Some of the other options Dan proposed included up near the town dump at Walden Street because there is some vacant property up there, another one was down where our old substation was on Main Street. Personally I knew that would never fly. I always thought we should have gone to Forest Ridge because we built that new substation there. I thought that would have been the perfect location but I guess there were some problems with the zoning there too. It's too late now because the new one is almost all built. A lot of people make a big deal about us trying to go around the rotary but we've been going around the rotary for years, so it's not that big a thing.
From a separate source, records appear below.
Relaxed structures: Pd(111) on NaCl(110) (rock salt structure)

The metal film is strained to fit the substrate, and the learned potential PET-MAD placed it. DFT then relaxed the substrate's upper half and the film's two nearest planes, with the rest of the film rigid.

The interface (30 Cl, 30 Na and 80 Pd atoms), relaxed in r2SCAN+rVV10:
140
Lattice="7.8732 5.5672 0 -7.8732 11.1344 0 0 0 28.2831" pbc="T T F"
Cl -1.961 5.567 5.5
Cl 1.975 5.567 5.5
Cl 5.912 5.567 5.5
Cl -5.898 11.134 5.5
Cl -1.961 11.134 5.5
Cl 1.975 11.134 5.5
Na 1.963 2.788 5.679
Na -1.974 8.356 5.679
Na 1.963 8.355 5.679
Na 5.9 8.355 5.679
Na -1.974 13.923 5.679
Na 1.963 13.923 5.679
Na -3.927 5.57 7.423
Na 0.01 5.569 7.423
Na 3.946 5.569 7.423
Na -7.864 11.137 7.423
Na -3.927 11.137 7.423
Na 0.01 11.137 7.423
Cl 0 2.784 7.505
Cl 3.936 2.784 7.505
Cl -3.937 8.351 7.505
Cl 0 8.351 7.505
Cl 3.936 8.351 7.505
Cl 0 13.918 7.505
Na -1.968 2.784 9.481
Na 1.968 2.784 9.481
Cl -1.968 5.567 9.481
Cl 1.968 5.567 9.481
Cl 5.905 5.567 9.481
Na -5.905 8.351 9.481
Na -1.968 8.351 9.481
Na 1.968 8.351 9.481
Cl -5.905 11.134 9.481
Cl -1.968 11.134 9.481
Cl 1.968 11.134 9.481
Na -1.968 13.918 9.481
Cl 3.926 2.783 11.436
Cl -3.927 8.352 11.429
Na -3.94 11.134 11.445
Cl -0.011 2.777 11.479
Na -3.931 5.571 11.475
Na 0 5.567 11.495
Na 3.934 5.561 11.486
Na 7.849 5.56 11.505
Cl 3.94 8.348 11.475
Cl 0.014 8.356 11.491
Na 0.015 11.139 11.515
Cl 0 13.916 11.479
Na -5.846 8.335 13.347
Na -2.019 13.945 13.341
Na 1.988 2.719 13.368
Na -1.971 2.846 13.385
Na 1.995 8.285 13.391
Na -2.006 8.397 13.362
Cl -5.873 11.093 13.409
Cl -2.029 11.17 13.424
Cl 1.967 5.471 13.462
Cl -1.98 5.646 13.459
Cl 5.859 5.575 13.482
Cl 2.035 11.142 13.465
Pd 2.044 4.552 15.917
Pd 4.813 4.798 15.942
Pd -2.273 6.46 15.919
Pd -5.444 10.932 15.9
Pd -2.654 11.198 15.9
Pd 2.819 11.758 15.926
Pd 0.858 2.029 16.048
Pd -0.703 4.238 16.006
Pd 0.475 6.774 16.025
Pd 3.239 7.044 16.032
Pd -3.862 8.69 15.992
Pd 4.4 9.518 16.011
Pd 0.082 11.492 16.032
Pd -4.244 13.434 16.01
Pd -0.313 16.212 16.011
Pd 5.99 7.305 16.06
Pd -1.085 8.981 16.059
Pd 1.647 9.265 16.076
Pd -1.486 13.71 16.103
Pd 1.244 13.992 16.086
Pd 0.803 3.639 18.246
Pd 3.543 3.907 18.217
Pd -3.551 5.574 18.233
Pd -2.377 8.05 18.24
Pd -3.94 10.307 18.2
Pd -0.393 1.12 18.291
Pd -1.966 3.344 18.269
Pd -0.804 5.849 18.263
Pd 1.961 6.122 18.268
Pd 4.717 6.394 18.279
Pd -5.113 7.784 18.254
Pd 0.388 8.348 18.291
Pd 3.154 8.625 18.28
Pd -6.683 10.044 18.263
Pd -1.197 10.583 18.272
Pd 1.578 10.872 18.282
Pd -5.512 12.52 18.254
Pd -2.777 12.786 18.266
Pd -0.006 13.083 18.306
Pd -1.583 15.325 18.279
Pd -0.494 2.711 20.492
Pd 2.262 2.99 20.492
Pd -2.069 4.938 20.492
Pd 0.687 5.216 20.492
Pd 3.443 5.495 20.492
Pd 6.198 5.773 20.492
Pd -3.643 7.165 20.492
Pd -0.888 7.443 20.492
Pd 1.868 7.722 20.492
Pd 4.624 8 20.492
Pd -5.218 9.392 20.492
Pd -2.462 9.67 20.492
Pd 0.293 9.949 20.492
Pd 3.049 10.227 20.492
Pd -6.792 11.619 20.492
Pd -4.037 11.897 20.492
Pd -1.281 12.175 20.492
Pd 1.474 12.454 20.492
Pd -2.856 14.402 20.492
Pd -0.1 14.681 20.492
Pd 0.95 2.062 22.739
Pd -0.625 4.289 22.739
Pd 2.13 4.567 22.739
Pd 4.886 4.845 22.739
Pd -2.2 6.515 22.739
Pd 0.556 6.794 22.739
Pd 3.311 7.072 22.739
Pd 6.067 7.35 22.739
Pd -3.774 8.742 22.739
Pd -1.019 9.021 22.739
Pd 1.737 9.299 22.739
Pd 4.492 9.577 22.739
Pd -5.349 10.969 22.739
Pd -2.593 11.248 22.739
Pd 0.162 11.526 22.739
Pd 2.918 11.804 22.739
Pd -4.168 13.474 22.739
Pd -1.413 13.753 22.739
Pd 1.343 14.031 22.739
Pd -0.231 16.258 22.739

The strained film alone (80 Pd atoms), relaxed in r2SCAN+rVV10:
80
Lattice="7.8732 5.5672 0 -7.8732 11.1344 0 0 0 28.2831" pbc="T T F"
Pd 0.872 2.017 16.023
Pd -0.702 4.242 16.016
Pd 2.054 4.517 16.017
Pd 4.809 4.8 16.017
Pd -2.282 6.466 16.018
Pd 0.476 6.744 16.017
Pd 3.234 7.024 16.015
Pd 5.991 7.306 16.018
Pd -3.852 8.696 16.024
Pd -1.096 8.971 16.022
Pd 1.658 9.248 16.02
Pd 4.414 9.528 16.017
Pd -5.424 10.921 16.021
Pd -2.674 11.2 16.023
Pd 0.085 11.477 16.014
Pd 2.841 11.754 16.015
Pd -4.247 13.429 16.022
Pd -1.488 13.708 16.024
Pd 1.266 13.985 16.026
Pd -0.308 16.213 16.013
Pd -0.398 1.112 18.269
Pd -1.972 3.338 18.268
Pd 0.782 3.618 18.27
Pd 3.537 3.892 18.274
Pd -3.548 5.564 18.267
Pd -0.794 5.847 18.265
Pd 1.964 6.12 18.265
Pd 4.721 6.397 18.265
Pd -5.122 7.788 18.269
Pd -2.364 8.069 18.27
Pd 0.393 8.351 18.271
Pd 3.147 8.625 18.269
Pd -6.697 10.02 18.268
Pd -3.942 10.293 18.278
Pd -1.185 10.578 18.266
Pd 1.572 10.856 18.265
Pd -5.515 12.519 18.268
Pd -2.756 12.798 18.265
Pd -0.003 13.082 18.271
Pd -1.579 15.309 18.267
Pd -0.494 2.711 20.492
Pd 2.262 2.99 20.492
Pd -2.069 4.938 20.492
Pd 0.687 5.216 20.492
Pd 3.443 5.495 20.492
Pd 6.198 5.773 20.492
Pd -3.643 7.165 20.492
Pd -0.888 7.443 20.492
Pd 1.868 7.722 20.492
Pd 4.624 8 20.492
Pd -5.218 9.392 20.492
Pd -2.462 9.67 20.492
Pd 0.293 9.949 20.492
Pd 3.049 10.227 20.492
Pd -6.792 11.619 20.492
Pd -4.037 11.897 20.492
Pd -1.281 12.175 20.492
Pd 1.474 12.454 20.492
Pd -2.856 14.402 20.492
Pd -0.1 14.681 20.492
Pd 0.95 2.062 22.739
Pd -0.625 4.289 22.739
Pd 2.13 4.567 22.739
Pd 4.886 4.845 22.739
Pd -2.2 6.515 22.739
Pd 0.556 6.794 22.739
Pd 3.311 7.072 22.739
Pd 6.067 7.35 22.739
Pd -3.774 8.742 22.739
Pd -1.019 9.021 22.739
Pd 1.737 9.299 22.739
Pd 4.492 9.577 22.739
Pd -5.349 10.969 22.739
Pd -2.593 11.248 22.739
Pd 0.162 11.526 22.739
Pd 2.918 11.804 22.739
Pd -4.168 13.474 22.739
Pd -1.413 13.753 22.739
Pd 1.343 14.031 22.739
Pd -0.231 16.258 22.739

The substrate's slab alone (30 Cl and 30 Na atoms), relaxed in r2SCAN+rVV10:
60
Lattice="7.8732 5.5672 0 -7.8732 11.1344 0 0 0 28.2831" pbc="T T F"
Cl -1.961 5.567 5.5
Cl 1.975 5.567 5.5
Cl 5.912 5.567 5.5
Cl -5.898 11.134 5.5
Cl -1.961 11.134 5.5
Cl 1.975 11.134 5.5
Na 1.963 2.788 5.679
Na -1.974 8.356 5.679
Na 1.963 8.355 5.679
Na 5.9 8.355 5.679
Na -1.974 13.923 5.679
Na 1.963 13.923 5.679
Na -3.927 5.57 7.423
Na 0.01 5.569 7.423
Na 3.946 5.569 7.423
Na -7.864 11.137 7.423
Na -3.927 11.137 7.423
Na 0.01 11.137 7.423
Cl 0 2.784 7.505
Cl 3.936 2.784 7.505
Cl -3.937 8.351 7.505
Cl 0 8.351 7.505
Cl 3.936 8.351 7.505
Cl 0 13.918 7.505
Na -1.968 2.784 9.481
Na 1.968 2.784 9.481
Cl -1.968 5.567 9.481
Cl 1.968 5.567 9.481
Cl 5.905 5.567 9.481
Na -5.905 8.351 9.481
Na -1.968 8.351 9.481
Na 1.968 8.351 9.481
Cl -5.905 11.134 9.481
Cl -1.968 11.134 9.481
Cl 1.968 11.134 9.481
Na -1.968 13.918 9.481
Cl -0.001 2.785 11.452
Cl 3.936 2.785 11.452
Na -0.014 5.572 11.539
Na 3.923 5.572 11.539
Na 7.859 5.572 11.539
Cl -3.937 8.352 11.452
Cl -0.001 8.352 11.452
Cl 3.936 8.352 11.452
Na -3.95 11.139 11.539
Na -0.014 11.139 11.539
Na 3.923 11.139 11.539
Cl -0.001 13.919 11.452
Na -1.974 2.795 13.275
Na 1.963 2.795 13.275
Na -5.91 8.362 13.275
Na -1.974 8.362 13.275
Na 1.963 8.362 13.275
Na -1.974 13.929 13.275
Cl -1.983 5.567 13.451
Cl 1.954 5.567 13.451
Cl 5.89 5.567 13.451
Cl -5.92 11.134 13.451
Cl -1.983 11.134 13.451
Cl 1.954 11.134 13.451

The strained film alone (80 Pd atoms), relaxed in r2SCAN+rVV10:
80
Lattice="7.8732 5.5672 0 -7.8732 11.1344 0 0 0 28.2831" pbc="T T F"
Pd 0.887 2.023 15.675
Pd -0.688 4.25 15.675
Pd 2.067 4.528 15.675
Pd 4.823 4.807 15.675
Pd -2.263 6.477 15.675
Pd 0.493 6.755 15.675
Pd 3.248 7.034 15.675
Pd 6.004 7.312 15.675
Pd -3.837 8.704 15.675
Pd -1.082 8.982 15.675
Pd 1.674 9.261 15.675
Pd 4.429 9.539 15.675
Pd -5.412 10.931 15.675
Pd -2.656 11.209 15.675
Pd 0.099 11.487 15.675
Pd 2.855 11.766 15.675
Pd -4.231 13.436 15.675
Pd -1.476 13.714 15.675
Pd 1.28 13.993 15.675
Pd -0.295 16.22 15.675
Pd -0.417 1.102 17.942
Pd -1.992 3.329 17.942
Pd 0.764 3.607 17.942
Pd 3.52 3.886 17.942
Pd -3.566 5.556 17.942
Pd -0.811 5.834 17.942
Pd 1.945 6.113 17.942
Pd 4.701 6.391 17.942
Pd -5.141 7.783 17.942
Pd -2.385 8.061 17.942
Pd 0.37 8.339 17.942
Pd 3.126 8.618 17.942
Pd -6.716 10.01 17.942
Pd -3.96 10.288 17.942
Pd -1.204 10.566 17.942
Pd 1.551 10.845 17.942
Pd -5.535 12.515 17.942
Pd -2.779 12.793 17.942
Pd -0.023 13.072 17.942
Pd -1.598 15.298 17.942
Pd -0.538 2.687 20.175
Pd 2.218 2.966 20.175
Pd -2.112 4.914 20.175
Pd 0.643 5.193 20.175
Pd 3.399 5.471 20.175
Pd 6.154 5.749 20.175
Pd -3.687 7.141 20.175
Pd -0.931 7.42 20.175
Pd 1.824 7.698 20.175
Pd 4.58 7.976 20.175
Pd -5.262 9.368 20.175
Pd -2.506 9.647 20.175
Pd 0.25 9.925 20.175
Pd 3.005 10.203 20.175
Pd -6.836 11.595 20.175
Pd -4.081 11.873 20.175
Pd -1.325 12.152 20.175
Pd 1.431 12.43 20.175
Pd -2.9 14.379 20.175
Pd -0.144 14.657 20.175
Pd 0.906 2.038 22.422
Pd -0.669 4.265 22.422
Pd 2.087 4.543 22.422
Pd 4.842 4.822 22.422
Pd -2.244 6.492 22.422
Pd 0.512 6.77 22.422
Pd 3.268 7.048 22.422
Pd 6.023 7.327 22.422
Pd -3.818 8.719 22.422
Pd -1.063 8.997 22.422
Pd 1.693 9.275 22.422
Pd 4.449 9.554 22.422
Pd -5.393 10.945 22.422
Pd -2.637 11.224 22.422
Pd 0.118 11.502 22.422
Pd 2.874 11.78 22.422
Pd -4.212 13.451 22.422
Pd -1.456 13.729 22.422
Pd 1.299 14.007 22.422
Pd -0.275 16.234 22.422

Now the town is definitely different from when I was a kid, but the whole country is different. Not in a negative way but Concord is different in that it's not the community I grew up in. There are a lot of nice people here but it's become a real affluent community and people just don't know their neighbors around here any more. At one time you could walk through the center of town and you knew everybody and that was nice. You don't have that any more. But again I don't think that is just Concord, that's the country in general. I guess the only thing I will say about that is I'm glad I worked and lived in Concord in the days that I did and worked for the light department when I did. I'm glad that I've been able to retire now because there are a lot of changes which I mentioned earlier. I always loved being a lineman, and as I said I never enjoyed the underground work, so it was a good time for me to step aside and let somebody else do it. It's just different. Years ago you would go out, work a storm, get the people's power back on, and people would invite you in for a cup of coffee. A lot of people in town don't even say thank you any more. It's just expected, which it is because that's our job. But I don't know it's definitely a different world we live in today.
Concord was a little town but it was kind of exciting because you used to get up every day and when you went to work down at the light department, you never knew what you were going to do. You might be climbing a pole or you might be putting out a fire or you might have to plow snow. Now we still do some of those things, but basically a lot of the work consists of going to work every day, climbing down manholes and start splicing some cable and pulling new cables in there. It's heavy and it's hard work. The town is fortunate. I hope they realize they have a great bunch of guys down there. The linemen are great people. Ted McKenna, one of my foremen, had a stroke while I was working for him. Hopefully I didn't give it to him. He never came back to work. Dick Hopkins who was the master mechanic at the highway department passed away while I was there. Don Glencross and Mike Pearson died, and I still miss those guys.